James Hewitt- violin/viola

James Hewitt read music at Girton College, Cambridge, and continued his studies at the Royal Conservatoire, The Hague: baroque violin with Pavlo Beznosiuk, and composition with Martijn Padding, Cornelis de Bondt and Guus Janssen. He completed his master’s there with research in improvised counterpoint.

As a violinist he plays solo, chamber, and orchestral projects throughout the world.  He is co- founder of the Estehaagse Ensemble, specializing in 17th and 18th century chamber music, and of the Scroll Ensemble, inspired by improvisatory practices throughout the ages.  He plays in Yiddish baroque ensemble Simkhat Hanefesh, and as guest with Les Matelots in early dance and opera projects. He has participated in recordings with Contrasto Armonico, associated with an extended project to record all of Handel's Italian Cantatas, and with Pera Ensemble, combining baroque and Turkish instruments.
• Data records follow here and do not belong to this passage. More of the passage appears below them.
Simulation summary

## TaNbRu$_{3}$ in Cmcm, No. 63
r²SCAN results
density of states N(E) averaged over approximately E$_{F}$ ± 0.4 eV: 0.619 states/eV per atom
maximum phonon frequency at Γ (simulation cell): 257.1 cm^-1
mixing enthalpy with respect to I4/mmm Ta$_{2}$Ru$_{3}$ and I4/mmm Nb$_{2}$Ru$_{3}$: 0.140 meV/atom

## Ti2FeCoAl8 in I4/mmm, on the lattice of Mn2FeCoAl8
GGA-PBEsol results
density of states N(E) averaged over approximately E$_{F}$ ± 0.4 eV: 0.496 states/eV per atom
spin polarisation in the vicinity of the Fermi level: 9.85 %
maximum local spin moment: 0.575 μ_B

## WReTeSe$_{3}$ in Pmn2$_{1}$, No. 31
rev-vdW-DF2 results
density of states N(E) averaged over approximately E$_{F}$ ± 0.4 eV: 0.405 states/eV per atom

## Nb$_{2}$TiSnS$_{8}$ in P-1, No. 2, +1.5% uniaxial strain along [001]
rVV10 results
density of states N(E) averaged over approximately E$_{F}$ ± 0.4 eV: 0.422 states/eV per atom
E$_{strained}$ − E$_{unstrained}$: 1.572 meV/atom
uniaxial tensile stress (negative in compression): 1.598 GPa

## TiSnPt3Se10 in P3m1, at 1.5 GPa
r2SCAN+D3(BJ) results
density of states N(E) averaged over approximately E$_{F}$ ± 0.4 eV: 0.207 states/eV per atom

## ordered Mg$_{0.5}$Cd$_{0.5}$Sc$_{4}$Zr in I4/mmm, No. 139, +1.6% biaxial strain in the (110) plane
HSE results
density of states N(E) averaged over approximately E$_{F}$ ± 0.4 eV: 1.052 states/eV per atom
E$_{strained}$ − E$_{unstrained}$: 5.178 meV/atom
average in-plane stress (tensile positive): 2.108 GPa

## Cu3Au-type NbIr$_{3}$
HSE results
density of states N(E) averaged over approximately E$_{F}$ ± 0.4 eV: 0.256 states/eV per atom

## ordered Co$_{2}$Ga$_{0.5}$Al$_{0.5}$Sn in Pmmm, No. 47
GGA-PBEsol results
density of states N(E) averaged over approximately E$_{F}$ ± 0.4 eV: 0.538 states/eV per atom
spin polarisation in the vicinity of the Fermi level: -4.67 %
isotropic shear modulus μ (Hill approximation): 74.86 GPa
E$_{VRH}$: 196.2 GPa
maximum phonon frequency at Γ (simulation cell): 296.0 cm^-1
maximum local spin moment: 0.668 μ_B

## ordered ZrHfSi$_{0.25}$Ge$_{0.75}$ in I4mm, No. 107, on the lattice of Zr4Ti4SiGe3
r2SCAN+SOC results
density of states N(E) averaged over approximately E$_{F}$ ± 0.4 eV: 0.586 states/eV per atom

## InYAl$_{4}$ in P-3m1, No. 164
r²SCAN results
density of states N(E) averaged over approximately E$_{F}$ ± 0.4 eV: 0.468 states/eV per atom

## Ti$_{6}$RuAlC$_{4}$ in P-6m2, No. 187
HSE results
density of states N(E) averaged over approximately E$_{F}$ ± 0.4 eV: 0.294 states/eV per atom

## ZrZnAlIn in Pmmm, No. 47
r2SCAN+SOC results
density of states N(E) averaged over approximately E$_{F}$ ± 0.4 eV: 0.251 states/eV per atom

## ordered Ba$_{0.5}$Sr$_{0.5}$AgGe$_{3}$ in Amm2, No. 38
r2SCAN+SOC results
density of states N(E) averaged over approximately E$_{F}$ ± 0.4 eV: 0.268 states/eV per atom
mixing enthalpy with respect to I4mm SrAgGe$_{3}$ and I4mm BaAgGe$_{3}$: 1.812 meV/atom

## Zr$_{2}$Pd in C2/m, No. 12
GGA-PBEsol results
remark: doubtful: it relaxed to a cell whose proportions differ from the given one's by over 8%
density of states N(E) averaged over approximately E$_{F}$ ± 0.4 eV: 0.707 states/eV per atom
maximum phonon frequency at Γ (simulation cell): 226.1 cm^-1

## Ga$_{6}$N$_{2}$P$_{3}$As in P3m1, No. 156, +3% biaxial strain in the (0001) plane
HSE results
density of states N(E) averaged over approximately E$_{F}$ ± 0.4 eV: 0.032 states/eV per atom
E$_{strained}$ − E$_{unstrained}$: 19.66 meV/atom
average in-plane stress (tensile positive): 5.690 GPa

## Pd$_{2}$InF$_{8}$ in C2/m, No. 12, -1% uniaxial strain along [010]
optB88-vdW results
density of states N(E) averaged over approximately E$_{F}$ ± 0.4 eV: 0.241 states/eV per atom

## Cu3BiS4 in I-42m
HSE results
density of states N(E) averaged over approximately E$_{F}$ ± 0.4 eV: 0.232 states/eV per atom

## Ge2SSe3 in P-1
r2SCAN+SOC results
density of states N(E) averaged over approximately E$_{F}$ ± 0.4 eV: 0.284 states/eV per atom

## RuAsO$_{4}$ in I4$_{1}$md, No. 109
vdW-DF-C09 results
density of states N(E) averaged over approximately E$_{F}$ ± 0.4 eV: 0.393 states/eV per atom

## Lu$_{2}$ZnIn in P4/mmm, No. 123
DFT-LDA results
density of states N(E) averaged over approximately E$_{F}$ ± 0.4 eV: 0.636 states/eV per atom

## AuAgSn$_{4}$ in P4/mmm, No. 123
r2SCAN+SOC results
density of states N(E) averaged over approximately E$_{F}$ ± 0.4 eV: 0.437 states/eV per atom

## ZrTiVN$_{3}$ in P312, No. 149
HSE results
density of states N(E) averaged over approximately E$_{F}$ ± 0.4 eV: 0.130 states/eV per atom
spin polarisation in the vicinity of the Fermi level: -69.96 %
maximum local spin moment: 1.883 μ_B

## ZrNbN$_{2}$ in P4/mmm, No. 123
HSE results
density of states N(E) averaged over approximately E$_{F}$ ± 0.4 eV: 0.393 states/eV per atom

## GdIr$_{2}$Si$_{2}$ in I4/mmm, No. 139
rev-vdW-DF2+U+SOC results
density of states N(E) averaged over approximately E$_{F}$ ± 0.4 eV: 0.343 states/eV per atom
maximum local spin moment: 6.878 μ_B
maximum on-site orbital magnetic moment (absolute value): 0.001 μ_B

## PtInSn in F-43m, No. 216
LDA (VWN) results
remark: doubtful
density of states N(E) averaged over approximately E$_{F}$ ± 0.4 eV: 0.352 states/eV per atom

## SrZnPd4 in Cmmm
r²SCAN results
density of states N(E) averaged over approximately E$_{F}$ ± 0.4 eV: 0.453 states/eV per atom
maximum phonon frequency at Γ (simulation cell): 229.2 cm^-1

## GaP$_{2}$ in Pa-3, No. 205, on the lattice of SiP2
r2SCAN-L results
remark: doubtful
density of states N(E) averaged over approximately E$_{F}$ ± 0.4 eV: 0.407 states/eV per atom

## Ga3PNSb in Cm
r²SCAN results
density of states N(E) averaged over approximately E$_{F}$ ± 0.4 eV: 0.128 states/eV per atom
maximum phonon frequency at Γ (simulation cell): 559.3 cm^-1

## Ca$_{3}$HfZr$_{2}$Sb$_{6}$ in Cm, No. 8
r2SCAN+rVV10 results
density of states N(E) averaged over approximately E$_{F}$ ± 0.4 eV: 0.280 states/eV per atom

## La$_{3}$AsP in C2/m, No. 12
HSE12 results
density of states N(E) averaged over approximately E$_{F}$ ± 0.4 eV: 0.461 states/eV per atom

## MgRuO$_{4}$ in P2/c, No. 13
HSE03 results
density of states N(E) averaged over approximately E$_{F}$ ± 0.4 eV: 0.374 states/eV per atom

## MgSnPbAs$_{2}$ in Cm, No. 8
HSE results
density of states N(E) averaged over approximately E$_{F}$ ± 0.4 eV: 0.198 states/eV per atom
mixing enthalpy with respect to R-3m MgSn$_{2}$As$_{2}$ and R-3m MgPb$_{2}$As$_{2}$: 3.335 meV/atom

As a composer, his oeuvre includes opera, choral, and instrumental ensemble and solo works. His opera ‘Moses and Pharoah’ was premiered by the Cambridge University Opera Society, and his choral music has been performed by Ely Cathedral Choir among others. He has a special interest in exploring the possibilities of historical instruments and the attitude of flexibility, such as ‘Wohin, Woher’  for violin, traverso, and violone, recorded on a CD by Les Matelots, and ‘Four Temperaments’ for solo clavichord, premiered at the Nordic Early Keyboard Festival.  He also works with interdisciplinary projects combining music, movement, and theatre. 

In 2021, he was awarded the Gaël Liardon grant by Lausanne Festival, with his presentation, ‘Didactic Duos as a Model for Improvisation’. In the conference, Early Music Pedagogy Then and Now, Brescia 2022, he was invited to give a lecture, ‘Limitation and Transformation as Creative Process in Solo Improvisation’. Since 2018 he has been teaching historical improvisation with Robert de Bree at the Royal Conservatoire, The Hague, and he gives improvisation workshops for both early and contemporary performers, in European conservatories, and in courses such as Yiddish Summer Weimar and the Amsterdam Summer Course with Katie Duck.